Given the sequence $a_0=1, a_1=2, a_2=3, a_n=a_{n-1}+a_{n-2}+a_{n-3}$, prove by strong induction that for $n\geq 0, a_n \leq 2^n$

Question

I've been trying to work this out for some time and I keep getting stuck. Here is what I have thus far:

Base Case:

$n=0 ; 1 \leq 1$

$n=1 ; 2 \leq 2$

$n=2 ; 3 \leq 4$

Induction hypothesis:

Assume property holds for $4 \leq n \leq k$

$a_k = a_{k-1}+a_{k-2}+a_{k-3}$

Induction Step:

$a_{k+1} = a_k+a_{k-1}+a_{k-2} \leq 2^{k+1}$

$a_{k+1} = 2a_{k-1}+2a_{k-2} + a_{k-3} \leq 2^k * 2$

$ a_{k+1} = 2(a_{k-1}+a_{k-2}) + a_{k-3} \leq 2^k * 2$

This is where I am stuck, and not entirely sure I'm on the right track.
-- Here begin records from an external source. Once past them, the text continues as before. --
compound	space group	method	result	measured
Sr4CaO5	P2/m	r2SCAN meta-GGA	density 4.55 g cm⁻³; E_coh 5.27 eV/atom	-
Ti3Ge	Cmcm	r2SCAN meta-GGA	density 5.38 g cm⁻³; formation energy with respect to competing phases 61 meV atom⁻¹; E_coh 4.91 eV/atom; total DOS at the Fermi energy 0.96 per eV per atom	-
ZnAl	R-3m	r2SCAN meta-GGA	density 5.02 g cm⁻³; formation energy with respect to competing phases 30 meV atom⁻¹; E_coh 2.50 eV/atom; total DOS at the Fermi energy 0.29 per eV per atom	-
NaSrCu2ScTiS6	P21	r2SCAN+rVV10	density 3.85 g cm⁻³; formation energy with respect to competing phases 18 meV atom⁻¹; E_coh 4.79 eV/atom	-
FeAl	R-3m	r2SCAN meta-GGA	density 5.23 g cm⁻³; formation energy with respect to competing phases 11 meV atom⁻¹; E_coh 4.36 eV/atom; total DOS at the Fermi energy 0.57 per eV per atom	FeAl (B2, Pm-3m): density = 5.5 g/cm³
MnMoTeO6	P21212	r2SCAN+U+rVV10	density 5.19 g cm⁻³; formation energy with respect to competing phases 22 meV atom⁻¹	-
Pr4O3I4	Pmm2	rev-vdW-DF2	density 6.11 g cm⁻³; formation energy with respect to competing phases 7 meV atom⁻¹	-
NaCaSb	P-62m	r2SCAN+rVV10	density 3.59 g cm⁻³; formation energy with respect to competing phases -32 meV atom⁻¹; E_coh 3.01 eV/atom	-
Computed values

At the mBEEF level, a neutral Au interstitial in Au3Ag7Zn (P3) (33-atom cell, from the pure elements) (remark: doubtful: it includes the strain energy of another functional's geometry) shows a formation energy E_f of -0.5 eV.
At the r²SCAN+SOC level, the Se_Si⁰ defect in a sheet of SiSbSe3 (30-atom host supercell, chemical potentials taken from the elemental phases) (remark: doubtful: it includes the strain energy of another functional's geometry) shows a formation energy E_f of 2.1 eV.
According to PBEsol, the C_i⁰ defect in Zr2AuAg (P4mm) (32-atom host supercell, chemical potentials taken from the elemental phases) has a formation energy E_f of 0.7 eV.
At the LDA level, the V_Al⁰ defect in Ca5Mg4Al (P4/mmm) (40-atom host supercell, chemical potentials taken from the elemental phases) (remark: doubtful: it includes the strain energy of another functional's geometry) shows a formation energy E_f of 0.8 eV.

A nudge in the right direction would be greatly appreciated!

Answer 1

Hint: $$ a_n = a_{n-1} + a_{n-2} + a_{n-3} \leq 2^{n-1} + 2^{n-2} + 2^{n-3} = 2^n - 2^{n-3} < 2^n. $$

Answer 2

You can trace in this way:

$$ a_n = a_{n-1} + a_{n-2} + a_{n-3} \leq 2^{n-1} + 2^{n-2} + 2^{n-3} = \frac12 2^n + \frac142^{n} + \frac18 2^n= \frac78 2^n< 2^n. $$

Answer 3

Be careful with your proof as it is; you cannot assume that $a_{k+1}\leq2^{k+1}$ in order to prove that fact. Anyway, by rewriting $a_k$, we have

$a_{k+1} = a_k+a_{k-1}+a_{k-2}=2a_{k-1}+2a_{k-2}+a_{k-3}\leq2(a_{k-1}+a_{k-2}+a_{k-3})=2a_k$

I think you can finish it from here.